India could announce steps to curb fuel consumption on Sept. 16, Foreign Minister Salman Khurshid said yesterday, in a bid to cut the biggest item in the nation’s import bill and help support a rupee skittering just above record lows.
The world’s fourth-biggest energy user is widely expected to announce a steep hike in diesel prices soon, as it looks to cut oil costs by nearly US$20 billion. Rising global prices of crude and the rupee’s slide have left India facing an oil bill potentially 50 percent higher than on May 1.
“No matter what happens, we will have to cut down on fuel consumption,” Khurshid told business channel CNBC TV18. “You can’t keep subsidizing costs of fuel and not restrict the use of the fuel.”
Indian Oil Minister M. Veerappa Moily could unveil fuel-saving measures when he returns from a trip next week to Japan and South Korea. Khurshid gave no details of the possible steps.
Moily has already suggested ways to cut fuel import costs in letters to the prime minister and finance ministry a week ago, ranging from a street theater campaign encouraging energy conservation to stepping up imports from Iran that India pays for in rupees.
However, India, where energy consumption per person is among the lowest in the world, has little elasticity in its fuel use as it tries to power exports and agriculture to help boost its economy and stave off a currency crisis.
More than 40 percent of fuel demand, or about 1.4 million barrels per day, is for diesel, and the bulk of that is used by trucks, farmers and industry, which needs back-up generators to cope with the country’s frequent power blackouts.
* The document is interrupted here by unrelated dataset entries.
| formula | space group | theory | remark | result |
|---|---|---|---|---|
| melt-quenched amorphous Nb18.6Sc10.9Hf2.6O67.9 | - | ML-r2SCAN+rVV10 | a learned potential made the glass | ΔE_f -3.22 eV atom⁻¹ |
| Cs2AgP | P-3 | ML-r2SCAN+rVV10 | - | shear modulus of elasticity 7.8 GPa |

Estimates, from a fitted model

The ML-estimated static dielectric constant ε(0) of Ti2FeZnTe6 takes the value 30.4.

The ML-estimated static dielectric constant ε(0) of Lu2Hf2O7 takes the value 28.8.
Within ML-hybrid DFT (HSE06), RbCoIrF6 (space group P-1) is found to have an estimated band gap of 3.5 eV.

Within ML-hybrid DFT (HSE06), Na8Si8S15O5 (space group P-3) is found to have an estimated band gap of 4.5 eV.

Ba15HgTe8Se8 (space group C2) was studied in ML-HSEsol, where its estimated band gap equals 2.2 eV.

Ca16BaZn7P16 (space group P1) was studied in ML-HSEsol, where its estimated band gap equals 1.5 eV.

C18H10Cl2 (space group P-1) was studied in ML-hybrid DFT (HSE06), where its estimated band gap equals 3.0 eV.

Sr4Ge3PbSe8 (space group C2/m) was studied in ML-hybrid DFT (HSE06), where its estimated band gap equals 1.8 eV.

Within ML-hybrid DFT (HSE06), NaAgBiCl5 (space group P2_12_12_1) is found to have an estimated band gap of 3.9 eV.

RbCuInAlTe4 (space group I-4) was studied in ML-DD-RSH-CAM with spin-orbit coupling, where its estimated band gap equals 2.0 eV.

Within ML-hybrid DFT (HSE06), ZrTe7S8O32 (space group P1) is found to have an estimated band gap of 4.1 eV.

Ca3Fe6As3PdO20 (space group Pm) was studied in ML-hybrid DFT (HSE06), where its estimated band gap equals 1.8 eV.

zinc aluminum telluride (space group P-42m) was studied in ML-hybrid DFT (HSE06), where its estimated band gap equals 2.1 eV.

Within ML-DD-RSH-CAM with spin-orbit coupling, CuScSe2 (space group I-42d) is found to have an estimated band gap of 2.9 eV.

BeTaNF4 (space group P4/nmm) was studied in ML-HSE06+D3, where its estimated band gap equals 3.7 eV.

Within ML-hybrid DFT (HSE06), C15H13KN2OW2 (space group P-1) is found to have an estimated band gap of 2.8 eV.

Pb3ZrO5 (space group P-1) was studied in ML-DD-RSH-CAM with spin-orbit coupling, where its estimated band gap equals 3.4 eV.

Within ML-hybrid DFT (HSE06), Rb3Ce2ScTe6 (space group C2/m) is found to have an estimated band gap of 2.6 eV.

Within ML-hybrid DFT (HSE06), Ba2TaSi4PN10 (space group Pc) is found to have an estimated band gap of 3.6 eV.

Within ML-hybrid DFT (HSE06), Zr2RhAu3 (space group P4mm) is found to have an estimated band gap of 0.0 eV.

BiMgAsFBr (space group R3m) was studied in ML-HSE06+D3, where its estimated band gap equals 1.4 eV.

UTe3O12 (space group R-3) was studied in ML-hybrid DFT (HSE06), where its estimated band gap equals 3.6 eV.

Ge24H30Fe4O14 (space group P-1) was studied in ML-hybrid DFT (HSE06), where its estimated band gap equals 1.6 eV.

Within ML-hybrid DFT (HSE06), Sr5O2(TaO4)2 (space group P2_1) is found to have an estimated band gap of 4.8 eV.

MnSi2P4 (space group Cm) was studied in ML-hybrid DFT (HSE06), where its estimated band gap equals 0.7 eV.

Within ML-GW (G0W0 from r2SCAN), HgCd3Se4 (space group P-43m) is found to have an estimated band gap of 1.1 eV.

C28H22F4O4 (space group P-1) was studied in ML-hybrid DFT (HSE06), where its estimated band gap equals 3.5 eV.

Ag2P3O9 (space group P6_3/mcm) was studied in ML-hybrid DFT (HSE06), where its estimated band gap equals 0.0 eV.

Rb6Sr3Mg6S8O4 (space group P2/c) was studied in ML-hybrid DFT (HSE06), where its estimated band gap equals 3.9 eV.

Within ML-hybrid DFT (HSE06), Mg2Ga4O2S5Cl2 (space group P-3m1) is found to have an estimated band gap of 2.6 eV.

Within ML-hybrid DFT (HSE06), LiZn3InHgTe2S4 (space group P1) is found to have an estimated band gap of 2.1 eV.

Within ML-hybrid DFT (HSE06), Ta3SbSe6 (space group P4/mmm) is found to have an estimated band gap of 0.0 eV.

Within ML-hybrid DFT (HSE06), Sr2(SO4)2·H2O (space group P3_121) is found to have an estimated band gap of 7.6 eV.

ZnInPS (space group P-1) was studied in ML-hybrid DFT (HSE06), where its estimated band gap equals 1.9 eV.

Estimates, from a fitted model

Table. ML-estimated bulk modulus [GPa].
Tb4Sc2Mn4Se17 is 62
Y3AlO6 [No. 36] is 156
Ba6Ga2O is 20.7
CoNiTe4 is 55
CaS0.96O0.04 is 64
Ga2Mo is 148
Ti3N0.9675O0.3225 is 185
MnVFe is 164
Tl0.01Cs0.99I is 12.2
CoPd2 is 182
Zn2CoO4 is 162
Cr0.52V0.48O2 is 85
HfTiFe3Br3O7 is 52
Cd2SiTeO6 is 75
P0.99Sb0.01 is 26.0
GdPd13 is 172
NaBaPO4 is 65
Cd0.8Fe0.2Se [No. 216] is 53
Er5Fe5Co2O18 is 178
SrYbGe4N7 is 148
Co1.72Mg0.2Ti1.04O4 is 174
Zn5Cr4Ge6 is 97
Cs1.75Rb0.25TeBr6 is 13.6
MnAlNi is 103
Estimates, from a fitted model

# ML-estimated bandgap [electronvolts]; ML-estimated hardness [GPa]; ML-estimated average atomic volume [Å³]; ML-estimated Debye temperature [K]; ML-estimated formation energy [eV atom⁻¹]
SmSbO4: 4.1 7.0 13.2 427 -2.7
SmAsS4 (I41/acd): 2.3 2.3 24 256 -1.0
Ge0.7Si0.3O2: 5.9 9 12.9 437 -2.3
MnSbSe3: 0.9 1.2 25 182 -0.48
Rb0.95Cs0.05CuZrS3: 1.5 2.3 22 252 -1.5
Ba2LiAl0.01Ga0.99S4: 3.5 2.9 25 269 -1.8
monoclinic RbCs3Ge2O6 (C2/c): 4.7 2.4 21 219 -2.0
BaNaH3: 3.9 1.7 16.2 328 -0.51
Re2WO6: 0.64 13 11.1 458 -1.7
orthorhombic Li0.97Zn0.03Ge1.95Ga0.05N3 (Cmc21): 3.8 13 11.2 637 -0.50
Li2Zn3(SeO3)4: 5.0 3.0 13.6 308 -1.4
Sn0.2Ge0.8Se: 1.0 1.2 24 207 -0.32
Al2Na2SiS6: 4.0 2.4 23 297 -1.3
Al4SrSe7: 3.5 3.1 25 244 -1.3
CrBi0.25Ge0.75SO: 1.1 4.4 16.1 315 -1.1
CdLi2GeSe4: 2.2 1.8 24 227 -0.9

## FeCrRhO₄ in #74
ML-r2SCAN+U results
predicted energy gap: 1.15 eV

## ZnNb₂(AsO₄)₂(OH)₂ in #3
ML-r2SCAN+U results
hole effective mass mp*: 5.1 mₑ

## AgCd2InS4 in I-42m, Sc on Cd's site
ML-DD-RSH-CAM results
remark: further charges may be stable
(1+/0) CTL above the VBM: 2.26 eV

## glassy B₀.₅₇Si₀.₂₆Nb₀.₁₇Ox
ML-r2SCAN+rVV10 results
remark: a learned potential made the glass
energy of formation ΔEf: -2.69 eV per atom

Neural-network predictions for real and hypothetical materials:

Ta$_{2}$O$_{5}$(100) with a K$_{3}$As(10-10) overlayer by ML-r²SCAN+rVV10 with HSE06 band edges → valence band lineup (K$_{3}$As measured from Ta$_{2}$O$_{5}$) 4.22 eV
HfS$_{2}$(0001) with a Sc$_{4}$C$_{3}$(110) overlayer by ML-r²SCAN+rVV10 with HSE06 band edges → valence band lineup (Sc$_{4}$C$_{3}$ measured from HfS$_{2}$) 1.73 eV
GaS(0001) with a CaCl$_{2}$(110) overlayer by ML-r²SCAN+rVV10 with HSE06 band edges → valence band lineup (CaCl$_{2}$ measured from GaS) -2.70 eV
CuGaS$_{2}$(110) with an YNiSb(110) overlayer, coincidence cell 3 by ML-r²SCAN+rVV10 with HSE06 band edges → valence band lineup (YNiSb measured from CuGaS$_{2}$) 0.85 eV
Fm-3m SrF2(110) on I-42d AgInTe2(001) by ML-r²SCAN+rVV10 with HSE06 band edges → valence band lineup (SrF$_{2}$ measured from AgInTe$_{2}$) -3.77 eV
Sc$_{2}$Si$_{2}$O$_{7}$(010) with a Ca$_{3}$AsN(110) overlayer by ML-r²SCAN+rVV10 with HSE06 band edges → valence band lineup (Ca$_{3}$AsN measured from Sc$_{2}$Si$_{2}$O$_{7}$) 4.39 eV
P21/c Ca3WO6(10-1) on P63mc GaN(11-20) by ML-r²SCAN+rVV10 with HSE06 band edges → valence band lineup (Ca$_{3}$WO$_{6}$ measured from GaN) -1.73 eV
Pnma SrHfO3(010) on Pnma Cd2GeAs4(001) by ML-r²SCAN+rVV10 with HSE06 band edges → valence band lineup (SrHfO$_{3}$ measured from Cd$_{2}$GeAs$_{4}$) -2.44 eV
OsP$_{2}$(010) with an InN(11-20) overlayer by ML-r²SCAN+rVV10 with HSE06 band edges → valence band lineup (InN measured from OsP$_{2}$) -0.43 eV
KLuS$_{2}$(10-14) with a Si(100) overlayer by ML-r²SCAN+rVV10 with HSE06 band edges → valence band lineup (Si measured from KLuS$_{2}$) 1.81 eV
SrMoO$_{4}$(001) with a PtAs$_{2}$(110) overlayer by ML-r²SCAN+rVV10 with HSE06 band edges → valence band lineup (PtAs$_{2}$ measured from SrMoO$_{4}$) 3.56 eV
Al$_{4}$CO$_{4}$(010) with an AgAlS$_{2}$(101) overlayer by ML-r²SCAN+rVV10 with HSE06 band edges → valence band lineup (AgAlS$_{2}$ measured from Al$_{4}$CO$_{4}$) 1.76 eV
Be$_{2}$C(111) with a TiO$_{2}$(101) [I4$_{1}$/amd] overlayer by ML-r²SCAN+rVV10 with HSE06 band edges → valence band lineup (TiO$_{2}$ measured from Be$_{2}$C) -3.32 eV
AgCoO$_{2}$(10-10) with a Ba$_{2}$OTe(001) overlayer by ML-r²SCAN+rVV10 with HSE06 band edges → valence band lineup (Ba$_{2}$OTe measured from AgCoO$_{2}$) 1.07 eV
MoO$_{3}$(100) with a RbF(100) overlayer by ML-r²SCAN+rVV10 with HSE06 band edges → valence band lineup (RbF measured from MoO$_{3}$) 1.49 eV
Cmce BaB2Se6(001) on Fd-3m Mg2GeO4(111) by ML-r²SCAN+rVV10 with HSE06 band edges → valence band lineup (BaB$_{2}$Se$_{6}$ measured from Mg$_{2}$GeO$_{4}$) 2.64 eV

# Output of a DFT surrogate for real and hypothetical materials (not calculations)

1. VTe2–monolayer BiOCl interface: ML-r²SCAN+rVV10 work per unit area to rigidly separate the interface 0.22 J/m²
2. Zr(10-10)–monolayer Sb2Te3 interface: ML-r²SCAN+rVV10 work per unit area to rigidly separate the interface 4.74 J/m²
3. Ag(111)–monolayer SnSe interface: ML-r²SCAN+rVV10 work per unit area to rigidly separate the interface 0.88 J/m²
4. Ti(11-20)–monolayer ZrNCl interface: ML-r²SCAN+rVV10 work per unit area to rigidly separate the interface 1.60 J/m²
{"formula": "HfIn8", "sg": "I4/mmm", "xc": "ML-r2SCAN", "imaginary part of the interband dielectric function at 1.25 eV": 62}
{"formula": "Ca2MgAl2", "sg": "C2/m", "xc": "ML-r2SCAN", "imaginary part of the interband dielectric function at 1.25 eV": 26.1}
{"formula": "Sm2Cr2C3", "sg": "C2/m", "xc": "ML-r2SCAN", "imaginary part of the interband dielectric function at 1.25 eV": 23.7}
{"formula": "Li10Si6C", "sg": "P-31m", "xc": "ML-r2SCAN", "imaginary part of the interband dielectric function at 1.25 eV": 7.0}
{"formula": "BaPdPtGaSn", "sg": "P-4m2", "xc": "ML-r2SCAN", "imaginary part of the interband dielectric function at 1.25 eV": 25.6}
{"formula": "TiCo4Ge3", "sg": "P4/mmm", "xc": "ML-r2SCAN", "imaginary part of the interband dielectric function at 1.25 eV": 18.2}
{"formula": "As", "sg": "I41/amd", "xc": "ML-r2SCAN+rVV10", "imaginary part of the interband dielectric function at 1.25 eV": 34.5}
{"formula": "AlSc2Ru5Si2", "sg": "P4/mbm", "xc": "ML-r2SCAN", "imaginary part of the interband dielectric function at 1.25 eV": 13.9}
{"formula": "SrMnNiC2", "sg": "I-4m2", "xc": "ML-r2SCAN", "imaginary part of the interband dielectric function at 1.25 eV": 16.3}
{"formula": "LaHf2In2", "sg": "Cmcm", "xc": "ML-r2SCAN", "imaginary part of the interband dielectric function at 1.25 eV": 31.2}
{"formula": "WCrIr2", "sg": "Amm2", "xc": "ML-r2SCAN", "imaginary part of the interband dielectric function at 1.25 eV": 36.6}
{"formula": "PdLi2F", "sg": "P4/mmm", "xc": "ML-r2SCAN", "imaginary part of the interband dielectric function at 1.25 eV": 3.94}
{"formula": "Ta2TiAg2", "sg": "Immm", "xc": "ML-r2SCAN", "imaginary part of the interband dielectric function at 1.25 eV": 34.8}
{"formula": "HfFeZn", "sg": "Cmmm", "xc": "ML-r2SCAN", "imaginary part of the interband dielectric function at 1.25 eV": 28.2}
{"formula": "Ti2Rh4Zn2Ge", "sg": "I4/mmm", "xc": "ML-r2SCAN", "imaginary part of the interband dielectric function at 1.25 eV": 27.4}
{"formula": "Y2IrLi", "sg": "P21/m", "xc": "ML-r2SCAN", "imaginary part of the interband dielectric function at 1.25 eV": 23.0}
# Machine-learning estimates for possibly hypothetical materials (not first-principles results)

Compound & Functional & Remark & Density (d) [g cm⁻³] \\
\hline
amorphous Hf-Zr-Si-O (cation ratio Hf:Zr:Si = 61:21:18) & ML-r2SCAN+rVV10 & a learned potential made the glass & 7.35 \\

Machine-learning estimates for possibly hypothetical materials (not calculations).

We ran ML-r²SCAN+rVV10 on RaMnTl4MoSe11 [P21] and found that its hole mass is 1.9 m_e.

amorphous Sb55Mg45 oxynitride with 38% N by ML-r2SCAN (remark: a learned potential made the glass) => formation energy -1.53 eV/atom
Ge10Zn7 in No. 43, silicon substitutional on germanium (Si_{Ge}) by ML-DD-RSH-CAM (remark: further charges may be stable) => transition level above valence band (+1/0) 0.01 eV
At the ML-HSE06+SOC level, the interface of Zn0.5625Cd0.4375S0.6875Se0.3125 with In0.8125Al0.1875As, (001) orientation, at the in-plane lattice constant of ZnSe (remark: this method failed a lab check) shows a valence band offset ΔE_v (positive if lower in Al0.1875In0.8125As) of -1.39 eV.

At the ML-r2SCAN meta-GGA level, the (201) face of orthorhombic Rb2SnO4 (Pnma, orthorhombic) (from the bulk band edges) shows an IP of 4.89 eV.

According to ML-r2SCAN meta-GGA, monoclinic Rb2CaTiO4 (P2/m, monoclinic) has an effective hole mass of 1.96 m_0.

At the ML-r2SCAN+rVV10 level, the Ru(10-10)–single-layer GaSe interface shows an unrelaxed interfacial cleavage energy of 1.25 J/m^2.

At the ML-r2SCAN+rVV10 with HSE06 band edges level, the TiTe2–single-layer BiOCl interface (remark: this method failed a lab check) shows an n-SBH of 0.31 eV.

At the ML-r2SCAN+rVV10 with HSE06 band edges level, KErTe2(10-14) covered by ScPt3(110) (remark: this method failed a lab check; 4f levels left out) shows an n-SBH of 0.90 eV.

According to ML-r2SCAN meta-GGA, orthorhombic Ba4As2Se (Pbam, orthorhombic) (remark: without LO-TO splitting) has an ω_max(Γ) of 159 1/cm.

At the ML-r2SCAN with hybrid band edges level, a single-layer MoS2 channel with a Ti0.2Hf0.8O2 dielectric (remark: a learned potential made the glass; this method failed a lab check) shows a CBO (Hf0.8Ti0.2O2 relative to MoS2) of 1.71 eV.

According to ML-HSE06 on a learned potential's paths, interstitial hafnium diffusion in monoclinic Cs2ZnHf5N8 (P2/m, monoclinic) (ion charge: 2, path: the easiest) has a migration barrier of 1.80 eV.

According to ML-r2SCAN meta-GGA, the (210) surface of Bi2MgTe4 (Pnma) has an E_surf of 0.24 J/m^2.

According to ML-r2SCAN meta-GGA, rhombohedral HfIn2Cr8Ga (R3m, rhombohedral) has a bulk modulus B_0 of 82 GPa.

At the ML-r2SCAN+rVV10 level, P42/mnm MgF2(100) on I41md TaP(001) (remark: this method failed a lab check) shows a work of separation (WoS) of 1.63 J/m^2.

Output of a DFT surrogate for known or invented materials

Crystal & Symmetry & Theory & Intrinsic resistivity at 300 K [μΩ-cm] \\
\hline
ZnGaMg2Li4 & No. 115 & ML-DFT-r2SCAN & 8 \\
Sn2Ag2Sc2La & No. 166 & ML-DFT-r2SCAN & 62 \\
Ca2GeN2 & P-31m & ML-DFT-r2SCAN & 49 \\
Sc4Se3S & Cmmm & ML-DFT-r2SCAN & 58 \\
Sc6RuN4 & I4/mmm & ML-DFT-r2SCAN & 21 \\
Al3IrTa2 & No. 194 & ML-DFT-r2SCAN & 41 \\
Sn2AgAs3 & No. 164 & ML-DFT-r2SCAN & 36 \\
MnRhY & No. 189 & ML-DFT-r2SCAN & 72 \\
FeMnCaGe2 & No. 119 & ML-DFT-r2SCAN & 73 \\
Cr3Zr9C2N6 & No. 146 & ML-DFT-r2SCAN & 87 \\
Ir3Zr8N7O9 & No. 42 & ML-DFT-r2SCAN & 45 \\
Cu6Si2BPtAu4 & No. 164 & ML-DFT-r2SCAN & 16 \\
Al6SmGe3C2 & No. 164 & ML-DFT-PBEsol & 31 \\
Ga2Ti4C & No. 55 & ML-DFT-r2SCAN & 70 \\
CuAuBi & I-42m & ML-DFT-r2SCAN & 23 \\
Cu6Al4YTe3 & No. 160 & ML-DFT-r2SCAN & 29 \\
Pa6Sc3Si8C6 & No. 43 & ML-DFT-PBEsol & 109 \\
Zr9C & No. 194 & ML-DFT-PBEsol & 129 \\
CoZrGe2 & No. 129 & ML-DFT-r2SCAN & 29 \\
MgPdTe2 & No. 194 & ML-DFT-PBEsol & 54 \\
ScMg3C & No. 221 & ML-DFT-r2SCAN & 16 \\
Sc3SiN & No. 127 & ML-DFT-r2SCAN & 53 \\
SnGa8Ca4Ge7 & No. 3 & ML-PBEsol with spin–orbit coupling & 66 \\
CuCa2C2 & No. 139 & ML-DFT-r2SCAN & 23 \\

Predictions of a model fitted to DFT for known or invented materials (not first-principles results).

Calculations on the Cu vacancy in CuHg2AlSe4 (#82) with ML-DD-RSH-CAM (remark: further charges may be stable) yield a transition level above valence band (0/-1) of 0.1 eV.
With ML-r2SCAN meta-GGA, we obtain for C11H9N3O2 (#4) (at 300 K) an isotopically pure lattice thermal conductivity of 1.6 W/(m K).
Estimates, from a fitted model

Columns: ML-estimated coefficient of thermal expansion [ppm/K]; ML-estimated incompressibility [gigapascals]; ML-estimated formation enthalpy per atom [eV/atom]; ML-estimated melting temperature T_m [kelvins]; ML-estimated volume per atom [Å³]
Pr2Te5O13 is 14.2 58 -1.89 1219 15.4
FeRhNiCr is 13.2 177 -0.09 1546 12.5
Ni0.07Co0.93Cr2O4 is 7.5 204 -2.12 2308 10.3
Cd2TaCoO6 is 8.8 182 -1.96 1796 11.5
V5Ni2Ge is 9.7 198 -0.31 1725 13.1
CsNd(WO4)2 is 10.3 97 -2.69 1582 14.7
AgI0.04Br0.96 is 33.8 38.3 -0.50 699 25
TmAlCu2 (Fm-3m, #225) is 15.9 101 -0.42 1353 16.3
BaSi2As2O8 is 11.4 49.3 -2.55 1251 14.6
Co0.8Fe1.2N0.721C0.159 is 11.7 204 -0.12 1355 10.0
Ce3Be13Hg4 is 11.3 97 -0.19 1624 14.3
InN0.03Sb0.97 is 5.4 48.2 -0.12 786 34
Y3VAg4O11 is 9.3 120 -2.16 1523 13.5
Ca2AsHO5 is 10.2 72 -2.45 1485 12.8
ZnH4Cl2O2 is 26.2 18.9 -1.19 451 13.4
Gd4Hf3O12 is 8.1 162 -3.87 2689 13.4
Sr6YbCoB6O18 is 11.0 94 -3.06 1641 12.1
KBiGe2O6 (C2/c, #15) is 11.7 52 -1.79 1206 15.3
AuO2 (gold dioxide) is 10.9 77 0.06 899 12.8
TaFeSe is 11.3 95 -0.43 1669 15.9
HoClS (P4/nmm, #129) is 14.9 48.5 -2.47 1481 24
Mg4Ge (Ccce, #68) is 21.6 47.5 -0.17 880 21
CaIr1.87As1.9P0.1 is 9.7 122 -0.69 1624 18.8
ReSb2 is 8.6 119 0.04 1537 22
# Values estimated by a neural network for possibly hypothetical materials

ML-r2SCAN meta-GGA gives FePd8Ag2 (C2/m) a plasma energy ħω_p of 4.26 eV.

According to ML-r2SCAN, Rh-doped Pt at 600 K has a grain-boundary segregation free energy ΔG_seg of 0.07 eV.
According to ML-PBE0, Ba2Hf3O8 in P1 has a static εr of 16.8.
According to ML-r2SCAN, Cu2MoTe4 in I-42m has an effective mass of electrons of 1.16 m_e.
At the ML-r2SCAN level, Ca2Co5Ge4 in Fmmm shows a bulk modulus K of 99 GPa.
According to ML-r2SCAN, Ti6MoPd in I4/mmm has a heat of formation of -0.16 eV atom⁻¹.
At the ML-r2SCAN level, Si5Se6S4 in P4/n (at 300 K) shows a lattice contribution to thermal conductivity in the isotopically pure limit of 1.38 W/m·K.
At the ML-r2SCAN level, Au5BiSr6 in Cmmm shows a shear modulus of elasticity of 19.1 GPa.
At the ML-r2SCAN level, a-Si21.9Ta7.2La3.6O67.3 (remark: a learned potential made the glass) shows an estimated band gap including tail states of 4.08 eV.
At the ML-r2SCAN+rVV10 level, amorphous bismuth-germanium-arsenic-selenium (81 at.% Bi, 6 at.% Ge, 9 at.% As and 4 at.% Se) (remark: a learned potential made the glass) shows an E of 28.0 GPa.
According to ML-r2SCAN, SrCa2Au3 in Cmmm has an estimated E_gap of 0.00 eV.
At the ML-r2SCAN level, Sr2Hf2Ge3O12 in I41/acd shows a shear modulus of elasticity of 70 GPa.
According to ML-r2SCAN, ordered ScAs0.2Sb0.8 in Immm has a plasma energy ħω_p of 2.60 eV.
At the ML-r2SCAN with HSE06 band edges level, the La3Sn7/diamond(100) contact (remark: this method failed a lab check) shows a barrier height ΦBn of 4.43 eV.
At the ML-r2SCAN level, Ba2SrBiO6 in P-31c shows an estimated E_gap of 0.00 eV.
According to ML-r2SCAN+rVV10, Sr-gehlenite (Al2O7SiSr2) in P-421m has an effective mass of electrons of 0.45 m_e.
According to ML-r2SCAN on a learned potential's paths, V_{Pt} migration in La3PtSn3 in Cmmm (path: the easiest) has an activation energy for migration of 1.85 eV.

The government subsidizes diesel prices, which are now about 10 rupees (US$0.15) a liter below estimated market rates. Gasoline prices are not subsidized.
An increase of 5 rupees per liter on diesel could save about US$4.3 billion in oil costs, Reuters calculations show. Total subsidies on fuel amount to about US$25 billion a year and India’s crude oil import bill was US$144 billion last fiscal year.
Khurshid said Indians were increasingly realizing the “inevitability” of moving away from government-controlled prices.
“That’s beginning to happen, but has political implications,” he said.
Fuel price hikes generally provoke stiff resistance from opposition parties and any hike now is expected to draw a bigger protest, with a general election due next year. The election must be held by May.
Diesel demand has edged down 1.1 percent between April and July, Indian Oil Secretary Vivek Rae said, largely due to reduced consumption by trucks as heavy monsoon rains in June and July hit road transport. The rains also reduced the need for farmers to run irrigation pumps.
However, overall products use rose 1.1 percent between April and July, Rae said, with gasoline consumption up 11.4 percent. Two-wheelers, which run only on gasoline, are the backbone of private transport in India, where middle-class incomes are still too small for most families to afford cars.